HIQA report finds non-compliance at Tusla service in Dublin North City

Padraig Conlon 16 Dec 2021

Children at significant risk of harm are not receiving care which ‘meets the requirements of quality standards’ in the north city.

This is according to an inspection report on child protection and welfare services operated by the Child and Family Agency (Tusla) in the Dublin North City service area.

The inspection aimed to assess compliance with the national standards relating to the management of children who are at and who are placed on Tusla’s Child Protection Notification System (CPNS).

The Health Information and Quality Authority (the Authority) monitors services used by some of the most vulnerable children in the state.

Dublin North City is one of Tusla’s 17 areas for the provision of local services.

The area incorporates Dublin’s North Inner City, Cabra, Finglas, Ballymun, Whitehall, Fairview and Clontarf.

According to HIQA, there is a high level of need in the area, as demonstrated by the highest rate of referral under Children First; highest rate of children on the CPNS and highest rate of children in Care across all 17 areas.

According to the report, at the time of the inspection, there were 12.5 whole time equivalent vacancies of key frontline social work/care vacancies across the child protection and welfare service.

Five of these vacancies were being temporarily filled by agency staff.

“Overall, the service needed to improve and strengthen governance arrangements in order to provide a consistent and compliant service to children listed on the Child Protection Notification System (CPNS),” the recently published report states.

“Governance arrangements were established but their effectiveness varied.

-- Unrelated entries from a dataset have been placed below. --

PET-MAD-S 1.6 (machine-learned potential) gives V₄SnB₂Se in P-6m2 a wavenumber of the lowest-lying optical phonon at the Brillouin zone centre (negative if imaginary) of 94.16 cm-1.
PBEsol gives BaCa₂LaIr in P4/mmm a wavenumber of the lowest-lying optical phonon at the Brillouin zone centre (negative if imaginary) of 41.41 cm-1.
PBEsol gives AlGaSb2O8 in P2 a mean clamped-ion dielectric constant of 4.456 and a polarization-averaged long-wavelength refractive index of 2.111.
r2SCAN gives RbSc2Cl7 in Cmmm (+1.5% biaxial strain in the (001) plane) a wavenumber of the lowest-lying optical phonon at the Brillouin zone centre (negative if imaginary) of 42.36 cm-1, a mean clamped-ion dielectric constant of 3.413 and a polarization-averaged long-wavelength refractive index of 1.847.
HSE06 predicts that TiTaW₂ in F-43m has an average volume per atom of 16.3 Å^3/atom.
r2SCAN predicts that GeN2 in Pa-3 (on the lattice of SiN2) (remark: without LO-TO splitting) has a highest phonon wavenumber at q = 0 (without LO–TO splitting) of 1169 cm-1.
HSE06 gives Na₂WOCl₅ in I4mm a ΔHf of -1.43 eV per atom.
SevenNet-l3i5 (machine-learned potential) gives TlAlMo₂O₈ in P-3m1 an average volume per atom of 17.7 Å^3/atom.
PBEsol predicts that Si₂CGe in I-42d has an average volume per atom of 14.8 Å^3/atom.
r2SCAN gives Ba₂PbF₆ in Immm ((010) in-plane biaxial strain of +0.8%) a theoretical energy band gap of 5.33 eV.
PBEsol+DMFT predicts that Zr₃NiO in Cmcm (ε_biax = +2% in the (001) plane, all other strains zero) has a largest persistent d-electron local moment in the paramagnet of 0.039 μ_B, a maximum instantaneous local moment of a d shell of 1.062 μ_B and a m*/m_band of 1.062.
PBEsol predicts that ordered In₀.₅Ga₀.₅P in P3m1 (under an applied pressure of 0.5 GPa) has an average volume per atom of 22.5 Å^3/atom.
SevenNet-0 (machine-learned potential) predicts that Hf₂RhAu₃ in P4mm (uniaxial strain ∥ [110]: -1%) has an average volume per atom of 18.1 Å^3/atom.
LDA predicts that TaNi₂In in Fm-3m has an elastic stiffness coefficient c44 of 103.0 GPa, a Poisson's ratio νH in the Hill approximation of 0.366, an aggregate compressional wave velocity VP of 4.880 km s⁻¹, a polycrystalline transverse sound velocity of 2.246 km s⁻¹ and a Debye temperature derived from elastic moduli of 314.5 K.
r2SCAN predicts that Ti₄V₂CN₅ in P3m1 has a bulk resistivity at room temperature of 97.8 μΩ·cm.
r2SCAN gives ZnSnO₃ in C2/m a theoretical direct band gap of 1.552 eV. In the lab, ZnSnO3 (R-3) shows a band gap of 3.7 eV (powder, optical absorption).
HSE06 gives ZrRuN in P4/nmm a DOS within ~0.2 eV of EF of 0.360 states/eV per atom, a Voigt–Reuss–Hill shear modulus of 166.4 GPa, a Young's modulus E in the Hill approximation of 414.4 GPa, an elastic stiffness coefficient c11 of 515.1 GPa, an elastic stiffness coefficient c12 of 192.5 GPa and an elastic stiffness coefficient c13 of 140.6 GPa.
PET-OMat-S (machine-learned potential) predicts that austenite Mn₂NiGa (remark: without LO-TO splitting) has a highest phonon wavenumber at q = 0 (without LO–TO splitting) of 251 cm-1.
PET-OMat-S (machine-learned potential) gives NaSbSe₂ in R-3m a wavenumber of the lowest-lying optical phonon at the Brillouin zone centre (negative if imaginary) of 60.43 cm-1.
WC predicts that TaNb₂W₃C₃ in P3m1 has a DOS within ~0.2 eV of EF of 0.357 states/eV per atom.
r2SCAN gives ordered Ba₀.₅Sr₀.₅SeO₃ in R-3 (under uniaxial strain of +1.5% in the [1-100] direction, other dimensions fixed) (remark: without LO-TO splitting) a highest phonon wavenumber at q = 0 (without LO–TO splitting) of 790 cm-1.
r2SCAN predicts that LaLuNb2O8 in Cm has a mean nearest-neighbour (NN) distance of lanthanum for a coordination number of 9 of 2.618 angstrom and a mean nearest-neighbour (NN) distance of lutetium for a coordination number of 9 of 2.564 angstrom.
r2SCAN predicts that LaCuAl₂Ga in I4mm (ε_biax = +3% in the (001) plane, all other strains zero) has a DOS within ~0.2 eV of EF of 0.291 states/eV per atom, a strain energy of 19.72 meV atom⁻¹ and a direction-averaged in-plane stress σip (positive for tension) of 5.123 GPa.
DSH gives Ba₄N₂HI in R-3m a theoretical energy band gap of 2.76 eV.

“Risks to the service persisted over time and this hindered the provision of a responsive and consistent service to all children deemed to be at ongoing risk of significant harm.

“This inspection found non-compliances in the service’s ability to perform its functions in line with relevant legislation, national policies and standards.

“The lack of responsive pathways for children on the CPNS who required alternative care posed major risk to the quality and safety of the service.”

During this inspection, the area manager and senior managers identified that there were “a variety of challenges” impacting upon the delivery of child protection and welfare services to children listed on the CPNS.

They told inspectors that the challenges and risks to the service included “unmanageable case loads, high turnover of staff, violence and aggression towards staff by service users, increased demands for a service from the community, increase in the number children requiring care in the area, limited access to suitable placements for children requiring alternative care and challenges securing legal orders for children.”

Inspectors also found that admission to care, in circumstances when all alternative means of protecting children had been exhausted, was delayed for four children listed on the CPNS.

While one child had been placed in care at the time of this inspection, for three children, who were identified as requiring care placements in February 2021, Tusla had not initiated care proceedings

to protect these children in line with legislative requirements.

“Inspectors were informed that this decision was taken due to the lack of suitable care placements available to the agency,” the report says.

Following the inspection, HIQA said that inspectors “escalated this case for immediate assurances from the area manager in relation to safety of these children.”

HIQA received an appropriate response that indicated the children were in a place of safety.

This non-compliance was also escalated by HIQA to national senior management of Tusla, following this inspection, and a response was received from Tusla which “outlined actions to be taken to address the ongoing risks regarding the lack of suitable care placements for children.”

HIQA said the quality of the creation, implementation and monitoring of effective safety plans for children experiencing ongoing risk of significant harm was “too variable.”

The service was “not consistently in compliance with the national standards for the

protection and welfare of children.”

Following the inspection, HIQA say that Tusla “provided satisfactory assurances that outlined actions to be taken to address the ongoing risks regarding the lack of suitable care placements for children.”

Northside People contacted Tusla for a comment regarding the inspection report for Dublin North City service area but had not received a response at the time of going to press.